Given a convex absorbing set $A$ in a vector space $X$, the Minkowski functional of $A$ at $x$ is defined to be $$ \mu_{A}(x) = \inf\left\{ t > 0 : \frac{x}{t} \in A \right\}. $$
One property of this functional is that it satisfies is subadditivity, $$ \mu_{A}(x + y) \leq \mu_{A}(x) + \mu_{A}(y) $$ for all $x, y \in X$.
In all the proofs I've seen for this, the final inequality is always $$ \mu_{A}(x + y) \leq \mu_{A}(x) + \mu_{A}(y) + 2\varepsilon \hspace{20pt}\forall\varepsilon > 0, $$ and the statement that follows is "This implies the desired inequality". Of course, I can see why this is the case (take $\varepsilon \to 0$), but how does one show that formally?

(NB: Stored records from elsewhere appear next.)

O -13.633 5.129 -0.327
O -11.225 1.335 -0.236
O -3.579 1.321 -0.216
O -11.735 -1.288 0.19
O -4.094 -1.302 0.204
O -19.398 -1.238 0.193
O -9.298 -5.147 0.258
Ni -20.554 0.367 0.282
Ga -12.964 0.38 0.261
Ga -5.315 0.365 0.274
O -13.958 2.05 0.278
O -6.313 2.036 0.298
Ga -14.965 -2.26 0.352
Ga -7.307 -2.275 0.351
Ga -11.939 4.873 0.361
O -16.704 2.996 0.947
O -12.086 -4.17 0.958
O -14.447 -0.632 1.044
O -9.079 2.98 0.959
O -6.801 -0.647 1.051
O -9.631 0.245 1.502
O -2.002 0.216 1.533
O -17.276 0.251 1.498
Ga -11.644 -2.489 1.616
Ga -8.624 4.648 1.632
Ga -13.602 -5.205 1.662
O -14.785 -3.506 1.74
O -7.137 -3.521 1.738
Ga -10.58 1.932 1.664
O -11.762 3.62 1.748
O -12.267 0.923 2.127
O -4.62 0.909 2.146
Ga -15.68 -0.091 2.323
Ga -8.035 -0.106 2.328
In -5.994 2.629 2.304
In -13.649 2.65 2.283
O -17.691 -2.652 2.47
O -10.031 -2.67 2.464
O -12.773 -1.864 2.938
O -7.561 1.481 3.126
O -13.323 -4.667 3.522
O -10.291 2.468 3.521
Ga -12.15 -0.242 3.587
Ga -4.502 -0.249 3.611
Ga -14.231 -2.947 3.651
O -7.897 -1.357 3.7
O -15.551 -1.347 3.693
O -15.965 -3.812 4.277
Ga -17.287 -2.209 4.31
Ga -9.635 -2.222 4.306
O -10.546 -0.505 4.442
Ga -8.691 2.203 4.384
O -13.273 0.473 4.855
O -5.596 0.474 4.902
O -11.092 -3.302 5.01
O -8.068 3.825 5.029
O -13.827 -2.5 5.482
In -7.194 -0.677 5.684
Ga -5.149 2.073 5.692
O -8.579 1.038 5.845
O -9.082 -1.662 6.219
Ga -12.221 -2.683 6.343
Ga -10.268 0.036 6.301
O -6.415 2.595 6.935

Ni in place of one Ga atom (Ga41In6NiO72, charge -2, atomic moments summing to 1.2 μB), loosely relaxed in r2SCAN:
120
Lattice="-5.5299 1.9304 8.0028 -6.7356 5.2293 -8.0212 -10.6785 -7.115 -0.0168" pbc="T T T"
O -16.561 -2.549 -6.976
Ga -10.704 2.729 -6.399
Ga -12.68 0.008 -6.347
O -14.377 -0.998 -5.888
Ga -17.803 -2.034 -5.694
In -15.768 0.717 -5.735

What mathematical steps prove the implication?
We want to prove $$B\leq C+2\epsilon \quad\forall \epsilon>0 \Rightarrow B\leq C,$$ where $B=\mu_{A}(x+y)$ and $C=\mu_{A}(x)+\mu_{A}(y)$.
The proof proceeds by contradiction: suppose $B>C$. Then $\epsilon_0:=\frac{B-C}{4}>0$, so it is a valid choice for $\epsilon$. Hence we obtain $$B\leq C+2\epsilon_0=\frac{B+C}{2}<\frac{B+B}{2}=B,$$ an obvious contradiction.